William Thien

The Writ of Indenture, America’s Tax Code, Part II

Posted on: September 29, 2013

I hope you don’t feel I’m out of line, but listen to this.

I just popped into a sporting goods store to pick up some socks and upon entering the door I was asked to donate to a popular outdoors organization for children. They asked for $10.00. “Ten bucks, huh?” I asked.

After that I stopped at a coffee house and the barrister asked me to donate $5.28 to buy a scoop of coffee for a charity. $5.28?
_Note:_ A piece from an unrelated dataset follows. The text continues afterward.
(111) HfNiIrAl surface [F-43m], terminated by half a plane of Ni, with Hf beneath
functional: DFT-r2SCAN
work function: 3.6 eV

In a matter of ten minutes I was asked to donate $15.28, $10 at the sporting goods store and $5.28 at the coffee house. Wow, I thought. That’s gotta be a new record for just entering into consecutive retail establishments.

I had already donated a meager sum this morning to an organization that helps to maintain the grave sites of fallen soldiers.

I told the barrister that I already donate to a number of charities regularly and would have to forgo a donation at this time. I felt kind of like I was being bum rushed, I must admit, and I made the off-hand remark, “Gawd, does everybody have their hands out these days?” It was probably in poor taste.

But coming from a single male with no property and no write-offs, I feel I’m already contributing my share to the great American welfare state, paying for unwed pregnancies, corporate welfare, too. I’m an indentured servant, a taxpayer surrogate of the American tax code and nobody is donating to my cause, you can be sure. It’s quite the opposite.